Col has owned the Laurel Hill Berry Farm for nearly two decades. Prior to that he established the Revival Church in Wagga, which grew to over 200 members, and worked in the retail furnishing and wholesale trade in Canberra.
Locally, he is involved in the Snowy Valleys Way project and Tumbafest, and he used to own the Restawhile Cafe in Tumut. The common thread running through all of his community activities, it quickly becomes apparent, is encouraging others to come, see, and fall in love with the local district.
“Not just to see it, but so visitors can say ‘gee, this is a great place, I think I’d like to live here,’” he said.

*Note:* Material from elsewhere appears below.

First-principles data

- Nb3Mn3BeSi2 [P-62m], double counting: fixed, bands: r2scan, kelvin: 600: r²SCAN+DMFT at 600 K with a fixed double counting magnetic-ion character at the poorer band edge in DMFT, set to 0 if gapless or if a wide band determines the gap 0.00 %
- copper ruthenium tungsten oxide Cu<sub>2</sub>RuWO<sub>6</sub> [P1, #1]: r²SCAN maximum local magnetic moment 0.88 μ_B, net magnetization 0.00 T, absolute DOS spin polarization at E<sub>F</sub> 2 %
- indium aluminum tin nitride InAlSn<sub>3</sub>N<sub>4</sub> [P3m1, #156]: r²SCAN+rVV10 (remark: the magnetic order is undecided) magnetic moment per atom 0.05 Bohr magnetons per atom
- magnesium iron vanadium oxide MgFe<sub>4</sub>V<sub>2</sub>O<sub>12</sub> [Cm, #8]: r²SCAN+U ΔE<sub>f</sub> -1.99 eV atom⁻¹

“That happens! Councils have a role to encourage business, bring new businesses into the area, and that’s the sort of thing that I want to see happen. There’s a lot of opportunity in the whole shire for various kinds of rural businesses to be established. The truffle industry, the blueberry industry – these are examples of what I think the shire can and should be offering.
“Attracting investment and new interest in the area is very, very important. If we could all work together, it will benefit the whole shire to have people travel through. Say some major tourism facility is built in what was previously the Tumbarumba shire, the rest of us don’t need to feel that that’s their thing, and that we need to do something different.”
Cor’s also had a gutful of government employees acting like the public is lucky to access their services, rather than remembering that they are there to serve the public. He’d like to play a role in establishing a shire with a strong customer service focus from top to bottom.
“I think being people-oriented rather than process-oriented; that’s an important thing,” he said.
“At so many places you go to, including government facilities, the attitude is that they are there to do their job and the public go in there to get our services, but it’s at their pleasure. That’s the wrong approach. I’d like to see a switch in that whole picture. We are there for the benefit of the public; they aren’t there for our benefit.
“If I don’t get into Council I won’t be worried, but if I do get in I’ll be working towards improving the whole image of public service and tourism facilities.
“I’d like to see Council putting on customer service seminars for tourism operators and retailers, for example, so that people leave the area thinking that that was a nice experience.”
His fundamental vision for the Snowy Valleys shire is one that is a great place to live, as well as a great place to visit.